Motorola’s senior vice-president, Geoffrey Frost, has confirmed that the company will open a design centre in London, relocating its eight-strong UK design outfit from its current base in Basingstoke (DW 7 July).


Frost, who is also the US company’s chief marketing officer, says the centre will be based on the Motocity Chicago facility it opened in the US at the end of 2003. Tokyo, in Japan, would make a ‘fabulous third’ location for a Motocity design centre, he says.


‘Many of the kind of people we are attracting are not suburban people, but prefer to be in urban environments. It would be crazy not to do it. London is arguably at the peak of design in the world,’ says Frost. A formal announcement on the timing of the launch is expected shortly.


The company is also preparing for the release of the next version of its Pebl mobile phone, with distribution expected next year.

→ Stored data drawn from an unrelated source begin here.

SrCd$_2$O$_3$ (space group Immm) by ML-r²SCAN → electronic dielectric constant 4.8
La$_3$CrTi$_3$O$_{12}$ (space group Pm) by ML-HSE06, on the structure from r²SCAN+U → electronic dielectric constant 5.2
Ba2LaMoO6 (space group Cmc21) by ML-HSE → electronic dielectric constant 4.2
CdAl$_4$Sb$_4$Te (space group R3m) by ML-r²SCAN → electronic part of the relative permittivity at the r²SCAN level 10
Lu4Sn3Te3O9 (space group P-1) by ML-r²SCAN → electronic part of the relative permittivity at the r²SCAN level 6.8
NaTlAl$_2$Cl$_8$ (space group R$\bar{3}$) by ML-r²SCAN and r²SCAN+rVV10 → electronic dielectric constant 2.7
KLaCd$_2$Te$_4$ (space group P$\bar{3}$m1) by ML-HSE → electronic dielectric constant 6.4
Ag$_2$ZnSnS$_4$ (silver zinc tin sulfide) (space group P$\bar{1}$) by ML-r²SCAN → electronic part of the relative permittivity at the r²SCAN level 6.7
ScB$_7$P$_8$ (space group P$\bar{4}$2m) by ML-HSE06, on the structure from r²SCANh → optical dielectric constant ε$_∞$ calculated with HSE06 10
ordered Mg$_{0.5}$Cd$_{0.5}$Cl$_2$ (space group P$\bar{4}$m2) by ML-r²SCAN → electronic dielectric constant 2.8
CrMoO$_4$ (space group Cmm2) by ML-r²SCAN → electronic dielectric constant 8
FeV$_2$O$_7$ (space group P2$_1$) by ML-HSE → electronic dielectric constant 4.8
MgAlGaCN$_4$ (space group Pmn2$_1$) by ML-r²SCAN → electronic part of the relative permittivity at the r²SCAN level 4.1
CBe5O12 (space group R-3m) by ML-r²SCAN → electronic dielectric constant 2.5
Na$_3$CaNi$_2$(SbO$_4$)$_3$ (space group C2/c) by ML-HSE06, on the structure from r²SCAN+U → electronic dielectric constant 3.3
BeSe (space group R3m) by ML-HSE → electronic dielectric constant 5.5
beta-YF3-type gadolinium trifluoride by ML-HSE → electronic dielectric constant 2.6
PbNd2Fe2Se8 (space group No. 15) by ML-r²SCAN → electronic dielectric constant 12
Ca$_5$Ta$_2$O$_{12}$ (space group C2/m) by ML-HSE → electronic dielectric constant 3.5
SnHPO4 (space group P21/c) by ML-r²SCAN and r²SCAN+rVV10 → electronic dielectric constant 3.4
MgCo$_2$V$_2$O$_8$ (space group C2/m) by ML-HSE → electronic dielectric constant 4.2
Rb$_2$AsSe$_5$ (space group P$\bar{1}$) by ML-HSE → electronic dielectric constant 4.9
Y$_2$CClF (space group P321) by ML-PBEsol+U → electronic dielectric constant 6.4
AgHg$_2$AlTe$_4$ (space group I$\bar{4}$) by ML-r²SCAN → electronic part of the relative permittivity at the r²SCAN level 11
TiPO$_4$ (titanium(III) phosphate) (space group Cmcm) by ML-r²SCAN → electronic part of the relative permittivity at the r²SCAN level 3.7
La2(ZrN2)3 (space group C2/c) by ML-r²SCAN → electronic part of the relative permittivity at the r²SCAN level 9
CaMgCl$_4$ (space group Cmc2$_1$) by ML-r²SCAN → electronic dielectric constant 2.8
Li2SiSb2Te2Se4 (space group P-1) by ML-HSEsol → electronic dielectric constant 9
ZrSnH$_8$ (space group P2/c) by ML-r²SCAN and r²SCAN+rVV10 → electronic dielectric constant 5.5
CoO$_2$Cl (space group P1) by ML-r²SCAN → electronic part of the relative permittivity at the r²SCAN level 7.9
RaSc$_2$Te$_4$ (space group Pnma) by ML-r²SCAN → electronic part of the relative permittivity at the r²SCAN level 9
NaCaLa$_3$O$_6$ (space group R$\bar{3}$c) by ML-HSE → electronic dielectric constant 3.8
Approximate values from a learned model for real and hypothetical materials.

manganese in gold at 500 K was studied in ML-DFT (r2SCAN), where its free energy of segregation to grain boundaries equals 0.0 eV.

The curvilinear Pebl and angular Razr models – both designed by Motorola in Chicago – are considered as two primary ‘families’ of design from which ‘mutations and cross-breeds’ will be extracted. According to Frost, they form the basis of a ‘radical and disruptive’ design ethos which will now be adopted for all of Motorola’s forthcoming products.


‘We began to define what we wanted to be about three years ago and that is the defining company around [mobile communications devices], which I thought were to be the epicentre of culture. Before that, we were a tired old bureaucratic company that believed our own bullshit and PR,’ says Frost.


Reception of the long-awaited iTunes-enabled Rokr model has been mixed, with some press reports claiming high levels of customer returns. Its 100-song capacity is meagre in comparison with Apple Computer’s iPod, and the launch of Apple’s Nano iPod coincided with, and somewhat eclipsed, that of the Rokr. Despite this, further tie-ups between the two companies are ‘very likely’, according to Frost.


‘One of the problems with the Rokr was that it took us a while to integrate iTunes into the phone and so a myth grew around it as being this incredible marriage of the iPod and mobile. It is clearly not in line with our design strategy now, but it absolutely will be in the release of future versions,’ says Frost.


Motorola still lags behind Finnish manufacturer Nokia in terms of global market share, though Frost claims that the company is ‘making incredible in-roads’ on Nokia. ‘The curse of success is that you can lose that hungry mentality to reinvent the world every 90 days. It’s a trap we are well aware of,’ he says.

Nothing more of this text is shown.